* _Exercise_
Write out the records again, exactly, leaving none out.

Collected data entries
=======
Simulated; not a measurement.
{"formula": "MgGaRhO4", "space_group": "Imma", "property": "spin–orbit splittings at the band edges", "method": {"name": "r²SCAN with spin–orbit coupling", "program": "dft", "known_error": "In our tests on 11 semiconductors with no atom heavier than tellurium, r²SCAN's split-off energies were typically 5% under the measured ones (in Carrier and Wei, arXiv:cond-mat/0403409), while its gaps are usually too narrow, and its spin splittings have had only one test against measurement (Sakano et al., arXiv:1205.3005)."}, "notes": ["The bands, and so the gap, were made self-consistent with spin–orbit coupling, with no atom moved.", "The crystal has an inversion, which with time reversal keeps every level twofold, so no band's spins are split.", "Coordinates of k are in the reciprocal axes of the conventional cell."], "caution": "The crystal's structure or ground state is in some doubt; see the notes after the results.", "values": {"r²SCAN_gap_without_the_coupling_eV": 1.06, "r²SCAN_gap_with_the_coupling_eV": 1.07, "valence_top_at": "zone-boundary point k = (0, 0, 1)", "conduction_bottom_at": "zone-boundary point k = (0, 0, 1)", "valence_spin_splitting_meV": 0, "valence_spin_splitting_coefficient_α_eV_Å": 0, "conduction_spin_splitting_meV": 0, "conduction_spin_splitting_coefficient_α_eV_Å": 0}, "structure": {"cell": {"a": 5.859, "b": 5.975, "c": 8.351}, "sites": [["Mg", "4c", 0.25, 0.25, 0.25], ["Ga", "4e", 0, 0.25, 0.637], ["Rh", "4a", 0, 0, 0], ["O", "8h", 0, 0.0114, 0.2457], ["O", "8i", 0.2409, 0.25, 0.0006]], "relaxed_in": "r²SCAN", "starting_structure": "a calculated one from the Alexandria database"}, "ground_state": {"method": "r²SCAN", "program": "dft", "energy_above_hull_meV_per_atom": 0, "magnetic_order": "none"}, "notes_on_the_results": {"notes": ["Without the coupling, neither edge is a threefold level that lies clear of the other bands, so no split-off energy is given.", "The remaining notes are on the crystal's structure and ground state.", "In our tests on compounds of Rh, Ir, Pd, Pt or Au with oxygen or a halogen, so narrow a gap in r²SCAN was typically 45 to 65% narrower than HSE06's, which may itself be too wide."]}, "run_times": {"this_property": ["r²SCAN+SOC single point with band energies (14 atoms, 4×4×4 k-mesh, with a search for the band edges over many further k-points): 11 s on 16 vCPUs (AMD EPYC)."]}}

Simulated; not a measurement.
{"formula": "Sr2Ir3Sn5", "space_group": "Ibam", "property": "plasma frequency and Fermi velocity", "method": {"name": "r²SCAN", "program": "The DFT code and BoltzTraP2 26.3.1", "known_error": "In our tests on 28 metals, its plasma frequencies missed the measured ones by 13% in the median and were mostly too high, most of all in the magnets Fe and FeSn, at 1.7 and 2.6 times the measured."}, "notes": ["BoltzTraP2 interpolated the bands from 1408 irreducible k-points. The sums over the Fermi surface are at 300 K, without spin–orbit coupling. The plasma frequency is Drude's, unscreened. All electrons are taken to have one mean free path λ, which isn't calculated. Correlations that make electrons heavier are left out."], "values": {"plasma_frequency_eV": 2.4, "rms_fermi_velocity_1e5_m_per_s": 3.5, "resistivity_times_mean_free_path_1e-16_ohm_m2": 32.5, "lowest_plasma_frequency_eV": 2.09, "highest_plasma_frequency_eV": 2.56, "resistivity_times_mean_free_path_along_best_axis_1e-16_ohm_m2": 28.5, "resistivity_times_mean_free_path_along_worst_axis_1e-16_ohm_m2": 40.2}, "structure": {"cell": {"a": 11.03, "b": 13.102, "c": 6.393}, "sites": [["Sr", "8j", 0.2286, 0.3563, 0], ["Ir", "4a", 0, 0, 0.25], ["Ir", "8j", 0.1057, 0.6397, 0], ["Sn", "4b", 0.5, 0, 0.25], ["Sn", "8g", 0, 0.2233, 0.25], ["Sn", "8j", 0.1672, 0.0877, 0]], "relaxed_in": "r²SCAN", "starting_structure": "a calculated one from the Alexandria database"}, "ground_state": {"method": "r²SCAN", "program": "dft", "energy_above_hull_meV_per_atom": 29, "magnetic_order": "none"}, "notes_on_the_results": {"notes": ["The plasma frequency is 2.56 eV along c, 2.52 along b and 2.09 along a, with a root mean square of 2.40. On their own k-mesh, these sums have 0.41 states per eV and atom at the Fermi level.", "The resistivity times λ is 28.5 × 10⁻¹⁶ Ω m² along c, 30.9 along b and 40.2 along a, with a harmonic mean of 32.5."]}, "run_times": {"this_property": ["r²SCAN single point with band energies, 10 runs (20 atoms, 96 k-points): from 23 s (bands at 38 k-points) to 2.4 min (bands at 320 k-points) on 16 vCPUs, summing to 13 min.", "BoltzTraP2, band interpolation and Boltzmann transport, 5 runs (20 atoms, 8 bands): from 3 s (38 irreducible k-points) to 12 s (1,408 irreducible k-points) on 4 vCPUs (AMD EPYC), summing to 26 s.", "Together these used 3.5 vCPU-hours."]}}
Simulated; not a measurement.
{"formula": "PbRuTeO6", "space_group": "P312", "property": "band gap", "method": {"name": "HSE06, without phonons or spin–orbit coupling", "program": "dft", "known_error": "In our one test on a magnet of a 4d or 5d metal HSE06's gap was about 2 eV wider than the measured one, and in 44 magnetic insulators of 3d metals it missed by 0.7 eV on average."}, "notes": ["Whether the gap is direct is judged in the zone of the magnetic cell, which is twice as large as the crystal's primitive cell and folds its bands.", "Spin–orbit coupling, which is left out, may change this gap.", "The remaining notes are on the crystal's structure and ground state.", "The magnetic orders were compared without spin–orbit coupling, which is strong on Ru, and can change which is lowest.", "r²SCAN can choose the wrong magnetic order, or give one to a crystal that really has none."], "caution": "Some of these results are doubtful; see the notes after them.", "values": {"band_gap_eV": 1.99, "gap_type": "direct", "least_direct_gap_eV": 1.99, "band_gap_with_spin_orbit_eV": null}, "structure": {"cell": {"a": 5.259, "c": 5.36}, "sites": [["Pb", "1a", 0, 0, 0], ["Ru", "1d", "1/3", "2/3", 0.5], ["Te", "1f", "2/3", "1/3", 0.5], ["O", "6l", 0.3845, 0.0059, 0.7039]], "relaxed_in": "r²SCAN", "starting_structure": "a calculated one from the Alexandria database"}, "ground_state": {"method": "r²SCAN", "program": "dft", "energy_above_hull_meV_per_atom": 5, "band_gap_eV": 0.53, "band_gap_with_spin_orbit_eV": 0.45, "magnetic_order": "antiferromagnetic"}, "notes_on_the_results": {"notes": ["HSE06 can hold up moments and open a false gap in a compound of a 4d or 5d metal that is really a metal, as many ruthenates and molybdates are.", "HSE06 with spin–orbit coupling isn't set up here for magnets. The change that the coupling makes in r²SCAN would leave a gap of 1.90 eV, but what it does to this partly filled shell there needn't hold in HSE06."]}, "run_times": {"this_property": ["HSE06 single point with band energies (18 atoms, 32 k-points, bands at 2 k-points, spin-polarised): 74 s on 16 vCPUs (Intel Xeon)."]}}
=======
* _Result of the exercise_
Simulated; not a measurement.
{"formula": "MgGaRhO4", "space_group": "Imma", "property": "spin–orbit splittings at the band edges", "method": {"name": "r²SCAN with spin–orbit coupling", "program": "dft", "known_error": "In our tests on 11 semiconductors with no atom heavier than tellurium, r²SCAN's split-off energies were typically 5% under the measured ones (in Carrier and Wei, arXiv:cond-mat/0403409), while its gaps are usually too narrow, and its spin splittings have had only one test against measurement (Sakano et al., arXiv:1205.3005)."}, "notes": ["The bands, and so the gap, were made self-consistent with spin–orbit coupling, with no atom moved.", "The crystal has an inversion, which with time reversal keeps every level twofold, so no band's spins are split.", "Coordinates of k are in the reciprocal axes of the conventional cell."], "caution": "The crystal's structure or ground state is in some doubt; see the notes after the results.", "values": {"r²SCAN_gap_without_the_coupling_eV": 1.06, "r²SCAN_gap_with_the_coupling_eV": 1.07, "valence_top_at": "zone-boundary point k = (0, 0, 1)", "conduction_bottom_at": "zone-boundary point k = (0, 0, 1)", "valence_spin_splitting_meV": 0, "valence_spin_splitting_coefficient_α_eV_Å": 0, "conduction_spin_splitting_meV": 0, "conduction_spin_splitting_coefficient_α_eV_Å": 0}, "structure": {"cell": {"a": 5.859, "b": 5.975, "c": 8.351}, "sites": [["Mg", "4c", 0.25, 0.25, 0.25], ["Ga", "4e", 0, 0.25, 0.637], ["Rh", "4a", 0, 0, 0], ["O", "8h", 0, 0.0114, 0.2457], ["O", "8i", 0.2409, 0.25, 0.0006]], "relaxed_in": "r²SCAN", "starting_structure": "a calculated one from the Alexandria database"}, "ground_state": {"method": "r²SCAN", "program": "dft", "energy_above_hull_meV_per_atom": 0, "magnetic_order": "none"}, "notes_on_the_results": {"notes": ["Without the coupling, neither edge is a threefold level that lies clear of the other bands, so no split-off energy is given.", "The remaining notes are on the crystal's structure and ground state.", "In our tests on compounds of Rh, Ir, Pd, Pt or Au with oxygen or a halogen, so narrow a gap in r²SCAN was typically 45 to 65% narrower than HSE06's, which may itself be too wide."]}, "run_times": {"this_property": ["r²SCAN+SOC single point with band energies (14 atoms, 4×4×4 k-mesh, with a search for the band edges over many further k-points): 11 s on 16 vCPUs (AMD EPYC)."]}}

Simulated; not a measurement.
{"formula": "Sr2Ir3Sn5", "space_group": "Ibam", "property": "plasma frequency and Fermi velocity", "method": {"name": "r²SCAN", "program": "The DFT code and BoltzTraP2 26.3.1", "known_error": "In our tests on 28 metals, its plasma frequencies missed the measured ones by 13% in the median and were mostly too high, most of all in the magnets Fe and FeSn, at 1.7 and 2.6 times the measured."}, "notes": ["BoltzTraP2 interpolated the bands from 1408 irreducible k-points. The sums over the Fermi surface are at 300 K, without spin–orbit coupling. The plasma frequency is Drude's, unscreened. All electrons are taken to have one mean free path λ, which isn't calculated. Correlations that make electrons heavier are left out."], "values": {"plasma_frequency_eV": 2.4, "rms_fermi_velocity_1e5_m_per_s": 3.5, "resistivity_times_mean_free_path_1e-16_ohm_m2": 32.5, "lowest_plasma_frequency_eV": 2.09, "highest_plasma_frequency_eV": 2.56, "resistivity_times_mean_free_path_along_best_axis_1e-16_ohm_m2": 28.5, "resistivity_times_mean_free_path_along_worst_axis_1e-16_ohm_m2": 40.2}, "structure": {"cell": {"a": 11.03, "b": 13.102, "c": 6.393}, "sites": [["Sr", "8j", 0.2286, 0.3563, 0], ["Ir", "4a", 0, 0, 0.25], ["Ir", "8j", 0.1057, 0.6397, 0], ["Sn", "4b", 0.5, 0, 0.25], ["Sn", "8g", 0, 0.2233, 0.25], ["Sn", "8j", 0.1672, 0.0877, 0]], "relaxed_in": "r²SCAN", "starting_structure": "a calculated one from the Alexandria database"}, "ground_state": {"method": "r²SCAN", "program": "dft", "energy_above_hull_meV_per_atom": 29, "magnetic_order": "none"}, "notes_on_the_results": {"notes": ["The plasma frequency is 2.56 eV along c, 2.52 along b and 2.09 along a, with a root mean square of 2.40. On their own k-mesh, these sums have 0.41 states per eV and atom at the Fermi level.", "The resistivity times λ is 28.5 × 10⁻¹⁶ Ω m² along c, 30.9 along b and 40.2 along a, with a harmonic mean of 32.5."]}, "run_times": {"this_property": ["r²SCAN single point with band energies, 10 runs (20 atoms, 96 k-points): from 23 s (bands at 38 k-points) to 2.4 min (bands at 320 k-points) on 16 vCPUs, summing to 13 min.", "BoltzTraP2, band interpolation and Boltzmann transport, 5 runs (20 atoms, 8 bands): from 3 s (38 irreducible k-points) to 12 s (1,408 irreducible k-points) on 4 vCPUs (AMD EPYC), summing to 26 s.", "Together these used 3.5 vCPU-hours."]}}
Simulated; not a measurement.
{"formula": "PbRuTeO6", "space_group": "P312", "property": "band gap", "method": {"name": "HSE06, without phonons or spin–orbit coupling", "program": "dft", "known_error": "In our one test on a magnet of a 4d or 5d metal HSE06's gap was about 2 eV wider than the measured one, and in 44 magnetic insulators of 3d metals it missed by 0.7 eV on average."}, "notes": ["Whether the gap is direct is judged in the zone of the magnetic cell, which is twice as large as the crystal's primitive cell and folds its bands.", "Spin–orbit coupling, which is left out, may change this gap.", "The remaining notes are on the crystal's structure and ground state.", "The magnetic orders were compared without spin–orbit coupling, which is strong on Ru, and can change which is lowest.", "r²SCAN can choose the wrong magnetic order, or give one to a crystal that really has none."], "caution": "Some of these results are doubtful; see the notes after them.", "values": {"band_gap_eV": 1.99, "gap_type": "direct", "least_direct_gap_eV": 1.99, "band_gap_with_spin_orbit_eV": null}, "structure": {"cell": {"a": 5.259, "c": 5.36}, "sites": [["Pb", "1a", 0, 0, 0], ["Ru", "1d", "1/3", "2/3", 0.5], ["Te", "1f", "2/3", "1/3", 0.5], ["O", "6l", 0.3845, 0.0059, 0.7039]], "relaxed_in": "r²SCAN", "starting_structure": "a calculated one from the Alexandria database"}, "ground_state": {"method": "r²SCAN", "program": "dft", "energy_above_hull_meV_per_atom": 5, "band_gap_eV": 0.53, "band_gap_with_spin_orbit_eV": 0.45, "magnetic_order": "antiferromagnetic"}, "notes_on_the_results": {"notes": ["HSE06 can hold up moments and open a false gap in a compound of a 4d or 5d metal that is really a metal, as many ruthenates and molybdates are.", "HSE06 with spin–orbit coupling isn't set up here for magnets. The change that the coupling makes in r²SCAN would leave a gap of 1.90 eV, but what it does to this partly filled shell there needn't hold in HSE06."]}, "run_times": {"this_property": ["HSE06 single point with band energies (18 atoms, 32 k-points, bands at 2 k-points, spin-polarised): 74 s on 16 vCPUs (Intel Xeon)."]}}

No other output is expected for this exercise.